Taiwan Innocence Project (TIP) was founded in 2012 to address the issue of wrongful conviction in Taiwan.
We provide pro bono legal services for the wrongfully convicted, work to redress the causes of wrongful convictions, and support the exonerated after they are proven innocent. We also urge to reform the criminal justice system and seek institutional changes to prevent innocent people from entering a flawed legal process in the first place.
TIP only accepts post-conviction cases that claim to be innocent, either with flawed forensic evidence or severe due process violation. We also seeks to support our clients during and after exonerations.

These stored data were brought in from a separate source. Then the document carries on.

Q: What does DFT-r2SCAN give for Al migration by the vacancy mechanism in MoP in P-6m2 (on Mo's site, paired with a vacancy of Mo) (remark: a structure wasn't relaxed in its final electronic state)?
A: The net atomic charge of Al from Bader analysis, lowest-energy state is 2.12 e, the local magnetic moment on Al in the most stable configuration is 0.0 μB, the defect-induced volume change upon relaxation, lowest-energy state is 0.5 Å^3, the minimum Al-P distance in the ground state is 2.50 Å and the minimum Al-Mo distance in the ground state is 3.13 Å.

Task: estimate the DFT-r2SCAN result for an Al atom dissolved interstitially in amorphous LaAlO₃ (q = +3, mean over supercells) (remark: a learned potential made the glass).
Answer: Bader charge of Al in the initial state of the migration 2.56 e, total magnetisation at the starting point of the migration path 0 μB, distance from Al to its nearest atom at the start of migration 1.72 Å and E_strain(IS) of the amorphous host, migration 7.14 eV

Q: What does r²SCAN on r²SCAN+rVV10 geometries give for an Al atom (bonded to 2 C and Cl, and to 3 Ir of the surface) of intact adsorbed AlMe2Cl on bare (111)-oriented iridium surface (θ = 0.98 nm⁻²) (remark: partly dissociated, with a bond stretched by over 18%)?
A: The atoms-in-molecules (AIM) charge on Al in the ground state is 2.23 e, the atoms-in-molecules (AIM) charge on Al with the core vacancy present and its charge counted is 1.82 e and the adsorbate's uptake of Bader electrons in response to core ionisation (overstates the charge transfer) is 1.15.

Task: estimate the DFT-r2SCAN result for an added Al atom (bonded to 5 O at 1.84 to 2.02 Å and 1 N at 2.04 Å; 2.0 Å into the amorphous Al2O3 from the electrode's outer plane) at Al on Ti's site (2.0 Å into the amorphous Al2O3 from the electrode's outer plane) in a stack of a-Al₂O₃ between two TiN(001) contacts (5.2 extra O/nm²) (remark: one small model of the interface; the stack has a lower, rebuilt form; includes a wider rearrangement of the stack; atoms move off their sites).
Answer: aluminum net charge from Bader partitioning of the ground-state density 2.59 e and increase in electron population on the core-hole atom from states within about 1 eV of the Fermi energy 0.00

We hope to create an open and dynamic space that can spur more public discussion and the exchange of ideas to resolve the problem of wrongful conviction. We hold our annual conference in August, inviting professionals, such as scholars, professors, judges, prosecutors, forensic experts, and attorneys, to attend. Besides the annual conferences, we also actively engage in public communications. We hold training workshops for attorneys, ask experts from different disciplines to give talks, and hold campus tours to share the stories of the innocent people and to show documentaries about their lives.
In 2015, we officially joined the Innocence Network, and became the second member in Asia. In 2018, we, along with innocence organizations and activists from Taiwan, Japan, South Korea, and Singapore, co-signed the “Statement of the Asian Innocence Movement Activists,” collectively devoting ourselves into addressing wrongful convictions in Asia.